There is certainly a lot of research out there about this phenomena and the relationship between accent acquisition and mimicry or early language learning or music. It is certainly true that some people have a natural facility for accents and seem to be able to hear and mimic them with relative ease. And some people really struggle.
These clients also seem curious about actors and how they seem to modify their pronunciation for certain parts. I work with a lot of actors who are able to change their speech easily but I also work with many who really struggle, and they express exactly the same fears about not have a good ear or ability to feel what’s happening in their mouth.

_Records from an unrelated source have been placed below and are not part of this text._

DFT results

Compound, Symmetry, System, Functional, Remark, Result
SnSi5Ge6, Cm, +0.5% uniaxial strain along [010], DFT-PBEsol, -, longest distance from Si to its first shell of neighbours 2.441 Å; mean transverse strain -0.105 %
LaCeH6, R-3m, -, DFT-PBE, -, formation energy -0.52 eV per atom
ordered Sn0.5Ge0.5Pb2, P3m1, -, PET-MAD-S 1.6 (machine-learned potential), without LO-TO splitting, highest zone-center phonon frequency 180 cm⁻¹
Mg2CrSO8, Amm2, -, DFT-PBEsol, doubtful, hole mass (harmonic mean over directions) 1.937 m_e
ordered Sn0.2Si0.8C, I-4m2, -, MACE-MPA-0 (machine-learned potential), -, shear modulus (Hill average) 122.8 GPa; Young's modulus (Hill average) 304.5 GPa; elastic constant C11 404.9 GPa; elastic constant C12 29.42 GPa; elastic constant C13 145.4 GPa; elastic constant C33 306.9 GPa
barium oxide, P4/nmm, -, r²SCAN+rVV10, doubtful: two programs disagree under rev-vdW-DF2, volume 19.7 Å³ per atom
NiCu2Al, F-43m, at 1.5 GPa, DFT-PBEsol, -, lattice constant a 5.688 Å; density 7.679 g/cm³; mean distance to the nearest neighbour 2.463 Å; shortest distance from Al to its first shell of neighbours 2.463 Å; longest distance from Al to its first shell of neighbours 2.463 Å; change in volume -0.876 %
BaSr2Ti3O9, P4/mmm, +1.6% biaxial strain in the (001) plane, DFT-PBEsol, -, volume 12.3 Å³ per atom
TaW4Ti3, Cmmm, -, EAM (force field), -, shear modulus (Hill average) 82.71 GPa; Young's modulus (Hill average) 216.5 GPa; Poisson's ratio (Hill average) 0.309; longitudinal speed of sound in a polycrystal 4.772 km/s; transverse speed of sound in a polycrystal 2.510 km/s; elastic Debye temperature 326.6 K
ordered PtS0.75Se1.25, P3m1, -1.6% biaxial strain in the (0001) plane, PBE+D3(BJ), -, volume 18.6 Å³ per atom
RhPtCu3Al10, Pm, -, DFT-r2SCAN, -, density of states within about 0.4 eV of the Fermi level 0.300 states/eV per atom
GeBi2Sb2Te7, P-3m1, -3.6% biaxial strain in the (0001) plane, rev-vdW-DF2, -, volume 31.3 Å³ per atom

What I know to be true from my experiences of working with the many hundreds of people that I worked with over the last 10 years is that observation, physical awareness and imitation are the fundamental skills needed to work on speech and pronunciation, and thankfully they are innate. It is these skills that we use from 0-4 years old to learn to walk and talk and play, and some of us continue to rely on certain ways of learning into adulthood. And perhaps those of us who continue to rely on observation, physical awareness and imitation as ways of learning are more able to tune into pronunciation and accent.
The sad thing is that we tend to buy into the mantra that one only tends to learn in one particular way. It's true that we have particular learning styles, but we then tend to neglect other ways that aren't quite so developed. In England a child might be told that they are a kinaesthetic learner or and auditory learner or a visual learner, and it sticks as a sort of narrative that we tell ourselves, which might make us fear certain subjects or activities. So part of my coaching often involves encouraging and persuading people that they DO have the innate resources to change their speech and pronunciation, but these skills just need waking up and rehabilitating. This can take time, a lot of repetition and encouragement, but also relies on the learner being willing to learn a new narrative about themselves, a new, more positive litany - ‘I CAN learn a new pronunciation’, ‘I CAN hear differences in pronunciation’ and ‘I CAN feel what’s happening in my mouth’. So when I get those fearful, doubting statements from my clients, like ‘I don’t have a good ear for accents’ I often say ‘at the moment’.
So I wonder if it’s possible for you to change your negative self-talk and allow in the fact that the learning skills that you need to change your speech or pronunciation are inborn and need some time to be nourished?